Anyway, I almost understood what he was saying here in an abstract srt of way although I don't know what some of the words mean or refer to.

Scarey!
You did understand it quite well, since it only exists in an abstact way. :cool:

Sorry, LadyT, my bad. Too much jargon for no good reason. Prakosh is exactly right: VB -- Visual Basic, for the uninitiated -- is an atypical language. In VB, it's very difficult to tell the difference between "source code" and the actual program. In most languages, however, there is a distinct difference between the source code, on the one hand, and the program generated from it, on the other. Source code is written by human beings and can be read by human beings -- or by nerds like me, anyway, if not human beings proper. A compiled program, however, can't be "read" by a human being. We can't get inside it and see what it's really doing. It's a "black box" as we say: data go in and other data come out, and we have to trust that the programmers have done a good job and the data coming out are correct.

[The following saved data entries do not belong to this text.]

DFT results

## orthorhombic Sc2HgN (Cmcm)
r2SCAN results
degree of cancellation of the positive thermal expansivity contribution by negative-γ phonon modes at T = 300 K (r2SCAN meta-GGA): 0.00 %
r2SCAN full-QHA average linear CTE at 300 K: 11.4 ×10⁻⁶ K⁻¹

## orthorhombic Sc2Si3 (Fdd2)
r2SCAN, from the Fermi surface results
⟨ħω_p⟩: 2.94 eV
Simulation summary

At the DFT-r2SCAN level, Ba₂Au₃InAl₄ (space group P-4m2, No. 115) (remark: metallic, and in good metals electrons carry most of the heat) shows a bulk modulus divided by modulus of rigidity of 2.21, a longitudinal wave speed c_L of 3.78 km/s, a transverse elastic wave velocity v_t of 2.01 km/s, a Debye sound velocity v_D of 2.24 km/s, a Debye temperature θ_D of 234 K and a κ_L,min of 0.53 W m⁻¹ K⁻¹.

According to r2SCAN+rVV10, Na₂PSe₂S (space group C2/m, No. 12) has an E above hull of 7 meV per atom, a cohesive energy of 3.27 eV per atom and a crystal density of 3.03 g/cm^3.

According to r2SCAN+U+rVV10, CsNiVBr6 (space group C2) has a formation energy from the elements of -1.12 eV per atom.

According to DFT-r2SCAN, ScNiRhIr (space group Pmmm, No. 47) has an interband contribution to ε_2 at 0.5 eV of 42, an interband contribution to ε_2 at 0.75 eV of 57, an interband contribution to ε_2 at 1 eV of 66, an interband contribution to ε_2 at 1.25 eV of 60, an interband contribution to ε_2 at 1.5 eV of 33 and an interband contribution to ε_2 at 2 eV of 18.

At the DFT-r2SCAN level, MgAgZnAl₂ (space group I4mm, No. 107) shows a zinc electric field gradient (V_zz) of -5.43 ×10²¹ V/m², an EFG asymmetry (Zn) of 0.00, a size of the Zn NMR quadrupolar coupling C_Q of 16.0 MHz, a position of the highest-frequency peak in the zinc NQR spectrum of 4.80 MHz, an aluminum electric field gradient (V_zz) of -0.22 ×10²¹ V/m² and an EFG asymmetry (Al) of 0.04.

According to DFT-r2SCAN, BaCaPt₂Sn₄ (space group Amm2, No. 38) has a mean Ba Bader volume of 26.2 Å3, a mean Ca Bader volume of 15.9 Å3, a mean Pt Bader volume of 27.0 Å3 and a mean Sn Bader volume of 27.0 Å3.

At the r2SCAN+rVV10 level, CeAuBr₆ (space group C2/m, No. 12) shows a calculated E_gap of 0.22 eV.

According to DFT-HSE06, Bi₇Sb₅ (space group Cm, No. 8) has a bandgap calculated with spin–orbit coupling (SOC) of 0.00 eV.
With r²SCAN, we obtain for Co2InBi2 [P2_1/m] (remark: doubtful) a density of states within about 0.2 eV of the Fermi level of 0.752 states/eV per atom.

Calculations on ZrTi2Nb6 [C2/m] with HISS yield a density of states within about 0.2 eV of the Fermi level of 0.969 states/eV per atom.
First-principles data

Crystal & Space group & Case & Method & Remark & Isotropic ²⁹Si hyperfine coupling a [MHz] & Axial ²⁹Si hyperfine coupling b (A∥ = a + 2b) [MHz] \\
\hline
4H-SiC & - & N(i), 4H polytype, charge 0, spin 1/2, about Cs symmetry, nucleus: Si with 1 N at 1.71 Å and 3 C at 1.84 to 1.91 Å, 2.52 Å from the atom with the most spin, mean of 2 alike & PBEsol on HSE06 geometries & the isotropic part lacks core polarization & -78.4 & -4.28 \\
Si-I & - & (Ge(Si)–Co(i)) defect complex, charge +1, spin 1, about C2v symmetry, nucleus: Si with 4 Si at 2.36 to 2.39 Å and 1 Co at 2.75 Å, 2.75 Å from the atom with the most spin, mean of 4 alike & PBEsol on HSE06 geometries & the isotropic part lacks core polarization & -6.91 & -1.88 \\
beta-Si3N4 & P63/m & N(i), charge +2, spin 1/2, about Cs symmetry, nucleus: Si with 4 N at 1.67 to 1.74 Å, 1.74 Å from the atom with the most spin & PBEsol on HSE06 geometries & the isotropic part lacks core polarization & 2.44 & -0.90 \\
sinoite (Si2N2O) & - & (O(N)–H(i)) defect complex, charge -1, spin 1/2, about C1 symmetry, nucleus: Si with 1 H at 1.47 Å, 1 O at 1.66 Å, 2 N at 1.80 to 1.81 Å and 1 Si at 2.48 Å, 2.48 Å from the atom with the most spin & PBEsol on HSE06 geometries & this charge is never the stable one; the isotropic part lacks core polarization & -10.5 & -15.1 \\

You can see the difference for yourself quite easily. It sounds like you've got VB files on your box. Excuse me: on your computer's hard drive. ;) You can right-click on such a file, select "Edit" and read it's contents, yes? Try that with the Micro$oft Word exe file, however, and you can't. Word is a compiled application and can't be read in the same way.
 
You did understand it quite well, since it only exists in an abstact way. :cool:

Sorry, LadyT, my bad. Too much jargon for no good reason. Prakosh is exactly right: VB -- Visual Basic, for the uninitiated -- is an atypical language. In VB, it's very difficult to tell the difference between "source code" and the actual program. In most languages, however, there is a distinct difference between the source code, on the one hand, and the program generated from it, on the other. Source code is written by human beings and can be read by human beings -- or by nerds like me, anyway, if not human beings proper. A compiled program, however, can't be "read" by a human being. We can't get inside it and see what it's really doing. It's a "black box" as we say: data go in and other data come out, and we have to trust that the programmers have done a good job and the data coming out are correct.

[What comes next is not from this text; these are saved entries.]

| compound | symmetry | case | method | remark | mean electron effective mass [m_e] |
|---|---|---|---|---|---|
| monoclinic C₆Cl₂N₂S₄ | #14 | +1.2% biaxial strain in the (001) plane | DFT (LDA) | doubtful | 1.85 |
| cubic Zr₃TiO₈ | #215 | at 7.5 GPa | DFT (r2SCAN) | doubtful | 1.99 |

First-principles data

- LaYTa2O8 (space group P2), W substituting for Ta (site 1 of 2), 1 in 4: DFT (PBE) unit-cell edge length a 5.244 angstrom, b-axis lattice constant 5.680 angstrom, cell parameter along the c axis 5.403 angstrom, doped-site bond distance d$_{avg}$, averaged over the 6 nearest neighbours 2.026 angstrom, per-atom volume change ΔV/V$_0$ -0.320 %
- YScSi$_2$O$_7$ (space group No. 5), Ga replacing Si ($\mathrm{Ga_{Si}}$), sublattice concentration 1/6: DFT (PBE) unit-cell edge length a 6.737 angstrom, b-axis lattice constant 8.864 angstrom, cell parameter along the c axis 4.795 angstrom, doped-site bond distance d$_{avg}$, averaged over the 4 nearest neighbours 1.841 angstrom, per-atom volume change ΔV/V$_0$ 2.290 %
- SnSe, sheet: DFT (PBEsol) unit-cell edge length a 4.234 angstrom, b-axis lattice constant 4.254 angstrom, average nearest-neighbor distance ⟨d$_{NN}$⟩ 2.692 angstrom, thickness between the outermost atoms 2.707 angstrom, average nearest-neighbor distance around Sn (CN = 5) 2.940 angstrom
- LuIn$_3$ (space group No. 221): DFT-LDA unit-cell edge length a 4.470 angstrom, theoretical density 9.659 g/cm3, average nearest-neighbor distance ⟨d$_{NN}$⟩ 3.161 angstrom, shortest interatomic contact 3.161 angstrom; vs measured: a = 4.553 Å (diffraction)
- Sc3InN4 (space group C2/m): DFT (PBEsol) unit-cell edge length a 10.56 angstrom, b-axis lattice constant 3.206 angstrom, cell parameter along the c axis 5.532 angstrom, theoretical density 5.497 g/cm3, average nearest-neighbor distance ⟨d$_{NN}$⟩ 2.221 angstrom, cell angle beta (conventional cell) 99.73 °
- W$_2$MoS$_3$Se$_3$, P replacing S ($\mathrm{P_{S}}$) (site 2 of 3) in a sheet, sublattice concentration 1/9: DFT (PBEsol) unit-cell edge length a 3.214 angstrom, b-axis lattice constant 16.67 angstrom, thickness between the outermost atoms 3.425 angstrom, doped-site bond distance d$_{avg}$, averaged over the 3 nearest neighbours 2.414 angstrom, relative variation of the area per atom 0.347 %
- BaLaGaO$_4$ (space group No. 107): DFT (PBE) unit-cell edge length a 3.971 angstrom, cell parameter along the c axis 12.99 angstrom, theoretical density 6.642 g/cm3, average nearest-neighbor distance ⟨d$_{NN}$⟩ 2.182 angstrom, shortest interatomic contact 1.989 angstrom
- HfGe$_2$SiO$_8$ (space group No. 47): DFT (PBEsol) unit-cell edge length a 2.914 angstrom, b-axis lattice constant 6.381 angstrom, cell parameter along the c axis 6.389 angstrom, theoretical density 6.707 g/cm3, average nearest-neighbor distance ⟨d$_{NN}$⟩ 1.875 angstrom, average nearest-neighbor distance around Ge (CN = 6) 1.916 angstrom
- Cu$_3$Al$_4$ (space group No. 12): DFT (PBE) unit-cell edge length a 8.822 angstrom, b-axis lattice constant 2.873 angstrom, cell parameter along the c axis 7.866 angstrom
- PbSbS$_2$Br (space group No. 12), P replacing S ($\mathrm{P_{S}}$) (4-fold site), sublattice concentration 1/12: r2SCAN meta-GGA unit-cell edge length a 13.86 angstrom, b-axis lattice constant 4.042 angstrom, cell parameter along the c axis 10.33 angstrom, doped-site bond distance d$_{avg}$, averaged over the 4 nearest neighbours 2.755 angstrom, per-atom volume change ΔV/V$_0$ -0.490 %
- ordered Ga$_{0.6}$Al$_{0.4}$P (space group No. 160): DFT (PBEsol) unit-cell edge length a 3.855 angstrom, cell parameter along the c axis 47.19 angstrom, theoretical density 3.429 g/cm3, average nearest-neighbor distance ⟨d$_{NN}$⟩ 2.358 angstrom, shortest interatomic contact 2.353 angstrom
- NbV (space group No. 65): DFT (PBE) unit-cell edge length a 3.206 angstrom, b-axis lattice constant 4.633 angstrom, cell parameter along the c axis 4.284 angstrom, theoretical density 7.507 g/cm3, average nearest-neighbor distance ⟨d$_{NN}$⟩ 2.676 angstrom, shortest interatomic contact 2.676 angstrom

You can see the difference for yourself quite easily. It sounds like you've got VB files on your box. Excuse me: on your computer's hard drive. ;) You can right-click on such a file, select "Edit" and read it's contents, yes? Try that with the Micro$oft Word exe file, however, and you can't. Word is a compiled application and can't be read in the same way.

ahhh, got it. thnx
 
VB compiles as well. So the intrepretive language part can be considered the source code if it is compiled.
 
That's not a confession any more than admitting you can't do Cabalistic numerology in your head is a confession. :)

"Source code" refers to the code, written by programmers, from which the final application (program) is compiled. The compiled program can't be "opened up" and read. Source code can. Actually, most apps can be decompiled and their source code at least partially reconstructed, but that's a separate issue: let's not muddy the water.

"Encryption keys" are *used by* the application when it's running to encrypt data. Encrypted data can't be decrypted and read without having the (same) encryption key. Theoretically -- some encryptions schemes are better than others.

The encryption keys must remain secret. There's no argument there. The source code, however, can be reviewed without risk . . . provided the application is properly designed in the first place.

So-called "open source" software is traditionally more secure than (most) privately produces software, not less secure.

Most good encryption algorithms use a "many-to-one" mapping strategy. That is, the end result of the encryption can be generated from any one of many inputs. Mathematically that means I can't invert the encrytion output to determine the input - it yields an indeterminate and insoluable equation - unless I have information on the "key". Thus the need for secrecy with resprct to the key.